Trouble with Read User Mail loading




omega system information
SYSTEM INFORMATION     
System hostname omega (72.45.208.227)
Operating system Debian Linux 13
Time on system Sunday, July 12, 2026 12:28 PM
Kernel and CPU Linux 6.12.94+deb13-amd64 on x86_64
Processor information Intel(R) Xeon(R) CPU E5-2680 v4 @ 2.40GHz, 28 cores
CPU temperatures Core 1: 33 °C Core 2: 33 °C Core 3: 33 °C Core 4: 32 °C Core 5: 32 °C Core 6: 33 °C Core 7: 32 °C Core 9: 33 °C Core 10: 32 °C Core 11: 32 °C Core 12: 32 °C Core 13: 33 °C Core 14: 32 °C Core 15: 32 °C
System uptime 11 days, 2 hours, 04 minutes
Running processes 404
CPU load averages 0.25 (1 min) 0.35 (5 mins) 0.32 (15 mins)

----------------------------------------

Required action ::
Going by the omega system information, please state how long the system had been up.

Material provided ::

----------------------------------------

"the atom's end groups", "here": "F"}, {"series": "A molecule breaks one of a surface atom's bonds (the etchant: HF; the proton's relay: none; the atom's end groups: F; the atom's bonds to the solid: 3; the kind of bond: one to the solid)", "what_changes": "the surface and its site, and where an atom has unlike bonds the one that breaks", "here": "Ge(100)-(2×1), with one H on each dimer atom; site 1; (*Ge)₂(*GeH)GeF; bond to *Ge (a back bond)"}, {"series": "A molecule breaks one of a surface atom's bonds (the etchant: HF; the proton's relay: none; the surface: Ge(100)-(2×1), with one H on each dimer atom; the site: 1; the atom's end groups at first: F; the kind of bond: one to the solid; the earlier steps' gas: HF)", "what_changes": "the number of earlier steps on that atom, and where an atom has unlike bonds the one that breaks", "here": "0, (*Ge)₂(*GeH)GeF, bond to *Ge (a back bond)"}, {"series": "A molecule breaks one of a surface atom's bonds (the etchant: HX; the proton's relay: none; the surface: Ge(100)-(2×1), with one H on each dimer atom; the site: 1; the bond: to *Ge (a back bond); the atom's end groups: X; the atom's bonds to the solid: 3)", "what_changes": "the halogen X", "here": "F"}], "method": {"slab": "The slab was cut from the bulk crystal, with 7 atomic layers and an H-capped back. The lowest 2 layers and their H are held. For this record DFT relaxed all but the 32 held atoms of the slab's 80 (Ge₅₆H₂₃F), in a periodic cell of 11.31 by 11.31 Å at 90° (1.28 nm²) that is 25 Å high. The cell's sides and the held atoms' places were set beforehand, with our DFT code, another plane-wave PAW code.", "dft": "Plane-wave PAW DFT in VASP 6.6.1, with a cutoff of 500 eV, a 2×2 mesh of k-points shifted from Γ by 0.5 and 0.5 of a step, Gaussian smearing of 0.01 eV and a dipole correction. Each gas is one molecule in a box, at the same cutoff. The PAW datasets are VASP's F_GW_new, Ge_GW, Ge_d and H_GW, whose projectors are applied in real space on slabs. Of an element's two, the one with the d shell as valence is for its atoms in the bonds that the search named, those that leave, those bound to N, O or F before the step, and a gas's. Structures were converged on r²SCAN+rVV10's own forces, to 0.03 eV/Å unless a doubt says otherwise, by our optimiser, in which a learned potential only chooses the next point. Each energy is then a single point from a fresh start, with its total moment held at a whole number. Where a closed shell on a slab had orbitals that polarise easily, or a narrow gap, a start with opposed moments was tried too, and a triplet if that won, if the gap was narrow or, in r²SCAN+rVV10, if one atom had filled and empty levels close together. A molecule with a small gap was tried at other total moments. Other methods began from r²SCAN+rVV10's moments, and on a slab kept an open shell's total. The lowest state is given, and that search can miss a lower one. The values in HSE06-D3(BJ), rev-vdW-DF2 and RPBE are such single points on r²SCAN+rVV10's structures, and not those methods' own minima or saddles. RPBE has no dispersion term, so can put a state that dispersion binds, as it does a large adsorbed molecule, far too high. Short launches in RPBE start each run, seed its spins, and print the charges of r²SCAN+rVV10's orbitals, which they then hold still. Their energies and forces, of which VASP can warn, aren't used.", "search": "Paths were searched with the potential PET-MAD (PET-MAD-S 1.6, learned from r²SCAN without spin), with D3(BJ) added. From 2 choices of reacting atoms it relaxed 96 poses with the bonds half made, tried to climb from 2 of them to saddles, and drove the bonds from 10 other starts, and found 12 paths, repeats included. 3 of the lowest paths were then tried in DFT. The record gives one that runs downhill from the gas if there is one, and otherwise the lowest, preferring those without side reactions. Each saddle has a negative curvature in DFT, and was followed down on both sides. A lower path, or another reaction altogether, may exist. Any barrier between the gas and the path's start wasn't searched for in DFT. Beside those counts, a second search from 22 new starts, with another learned potential, offered DFT two further paths. The lowest product was also sought by a second search, from new starts.", "clusters": "A value “on a cluster” is the slab's in HSE06-D3(BJ), plus the named method's less HSE06-D3(BJ)'s on H16F2Ge9, which is cut from each structure around the reacting atoms, with H on its 12 cut bonds. A gas is its own cluster. Those runs are PySCF's, all-electron and scalar-relativistic (X2C), with density fitting and no counterpoise correction. The functionals are in x2c-TZVPPall with added diffuse functions, and the VV10 and rVV10 terms are evaluated on densities that were converged without them. Whatever the cluster leaves out, such as most of a molecule's binding by dispersion, stays the hybrid's. As a test of the cut, the change from r²SCAN+rVV10 to HSE06-D3(BJ) in the barrier differs by 0.01 eV between cluster and slab, or 0% of that value. In six steps of deposition, ωB97M-V's values on a cluster lay a mean 0.07 eV (6%) from its values on the whole slab in our DFT code, mostly binding more, and 0.19 eV (25%) for one adsorption.", "zero_point_terms": "They are harmonic, from the vibrations of 12 atoms at and around the reacting bonds, with all the others held. DFT's are from central differences of 0.03 Å, which soften the turning of an X–H, so that a free H₂'s or HF's reads up to about 200i cm⁻¹. By an estimate on 1,800 cases, that moves a zero-point term by at most 0.02 eV (about 2% of a usual barrier), and a rate by over 0.3 decades in 4% of those with rates, and by 0.9 at most."}, "known_errors": ["Where 19 saddles from the same search were set against experiments, mostly for small molecules on silicon and metals, r²SCAN+rVV10's energy from the gas was off by 0.38 eV on average (76% of their mean size), and too low in 18. Against seven measured activation energies of eliminations from silanes, halodisilanes and germanes in the gas, r²SCAN+rVV10 with zero-point terms was off by 0.18 eV on average (8%), and missed our mark on the changes between like reactions (0.28 eV off, or about 100% of their mean size). On those molecules ωB97M-V (7%) and CCSD(T) (5%) met our marks. The highest step of one atom's removal didn't predict the measured activation energies of eight whole etches of Si and SiO₂, and missed our mark. Four of those, all by halogens or their atoms, had a stage for which no path to a stable product was found, and the other four were off by 1.0 eV on average (about 80%). These checks, and any counts of repeated searches, are from calculations in our DFT code, another code. The quickest 15 of 28 steps that were searched afresh in both codes had the same outcomes, and their r²SCAN+rVV10 barriers and other energies differed by a mean 0.012 eV (about 1%), and at most 0.04 eV. The other 13 are pending.", "In a random 32 steps with a whole barrier, a harder search from another seed moved that by a mean 0.02 eV (2%), and lowered no highest saddle by over 0.05 eV. Of eight with a partial or stray path, it lowered one by 1.05 eV (75% of those barriers' mean). Of 11 with no barrier, it gave a saddle in one. Of 127 steps that were searched with several choices of relay for the proton, which can't change the reaction energy, missed lower forms made that differ by over 0.1 eV (15% of its mean size) in seven, and by over 0.4 eV in two.", "Energies are electronic ones, extrapolated to no smearing, with no zero-point, thermal or entropy terms and no spin–orbit coupling. They hold for this slab and coverage, and the slab's size wasn't varied for this case."], "reacting_bonds": {"mechanism_searched": "The reacting Ge atom gains F, and the Ge atom from which it parts gains H.", "site_and_mechanism": "directly", "bonds_to_form": ["Ge49–F81", "Ge41–H82"], "bonds_to_break": ["F81–H82", "Ge49–Ge41"]}, "outcome": "One saddle was found on the path.", "values": [{"quantity": "barrier", "definition": "The energy of the saddle less that of the path's start.", "eV": {"r²SCAN+rVV10": 1.7, "HSE06-D3(BJ)": 1.87, "rev-vdW-DF2": 1.63, "RPBE": 1.71, "ωB97M-V on a cluster": 1.93}, "agreement": "The slab's 3 methods with dispersion span 0.24 eV, or 14% of r²SCAN+rVV10's value.", "zero_point_term_to_add_eV": {"r²SCAN+rVV10": -0.14}}, {"quantity": "saddle's energy from the gas", "definition": "The energy of the saddle less that of the reactants apart. It's negative where the saddle lies below the gas's level.", "eV": {"r²SCAN+rVV10": 1.14, "HSE06-D3(BJ)": 1.38, "rev-vdW-DF2": 1.12, "RPBE": 1.51, "ωB97M-V on a cluster": 1.42}, "agreement": "The slab's 3 methods with dispersion agree on the sign, and span 0.26 eV, or 23% of r²SCAN+rVV10's value. RPBE, without dispersion, has the same sign as r²SCAN+rVV10.", "zero_point_term_to_add_eV": {"r²SCAN+rVV10": -0.06}}, {"quantity": "reverse barrier", "definition": "The energy of the saddle less that of the path's end.", "eV": {"r²SCAN+rVV10": 1.15, "HSE06-D3(BJ)": 1.18, "rev-vdW-DF2": 1.03, "RPBE": 1.08, "ωB97M-V on a cluster": 1.35}, "agreement": "The slab's 3 methods with dispersion span 0.15 eV, or 13% of r²SCAN+rVV10's value.", "zero_point_term_to_add_eV": {"r²SCAN+rVV10": -0.06}}, {"quantity": "adsorption energy", "definition": "The energy of the path's start less that of the reactants apart. It's negative where the gas binds, before it reacts. Only places near the reacting sites were searched.", "eV": {"r²SCAN+rVV10": -0.56, "HSE06-D3(BJ)": -0.48, "rev-vdW-DF2": -0.51, "RPBE": -0.2, "ωB97M-V on a cluster": -0.51}, "agreement": "The slab's 3 methods with dispersion agree on the sign, and span 0.08 eV, or 14% of r²SCAN+rVV10's value. RPBE, without dispersion, has the same sign as r²SCAN+rVV10.", "zero_point_term_to_add_eV": {"r²SCAN+rVV10": 0.08}}, {"quantity": "reaction energy", "definition": "The energy of the path's end less that of the reactants apart. It's negative where the step releases energy. The product is the minimum in which this path ends, and may not be the lowest.", "eV": {"r²SCAN+rVV10": -0.01, "HSE06-D3(BJ)": 0.21, "rev-vdW-DF2": 0.1, "RPBE": 0.43, "ωB97M-V on a cluster": 0.07}, "agreement": "The slab's 3 methods with dispersion lie on both sides of zero, and span 0.22 eV.", "zero_point_term_to_add_eV": {"r²SCAN+rVV10": 0.0}}], "rate_constants": {"about": "log₁₀ of rates in s⁻¹ over one saddle at one site, by harmonic transition-state theory. Each takes its method's energies, and r²SCAN+rVV10's quantum vibrations of the atoms that the zero-point terms cover, with those under 50 cm⁻¹ raised to that. The spread is that of the methods with dispersion. It isn't the whole error, since tunnelling, other paths, anharmonic motion and the other atoms' entropy are left out. None is given where a barrier is too low for the theory, or from a molecule that the method binds by under 3kT. They haven't been checked against measurements, and aren't rates of growth or etching.", "tables": [{"of": "From the gas over the saddle. It's for a free site and an ideal gas at 1 Torr, and holds while adsorbed molecules mostly desorb again. None is given where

----------------------------------------

Solved problem ::
11 days, 2 hours, 04 minutes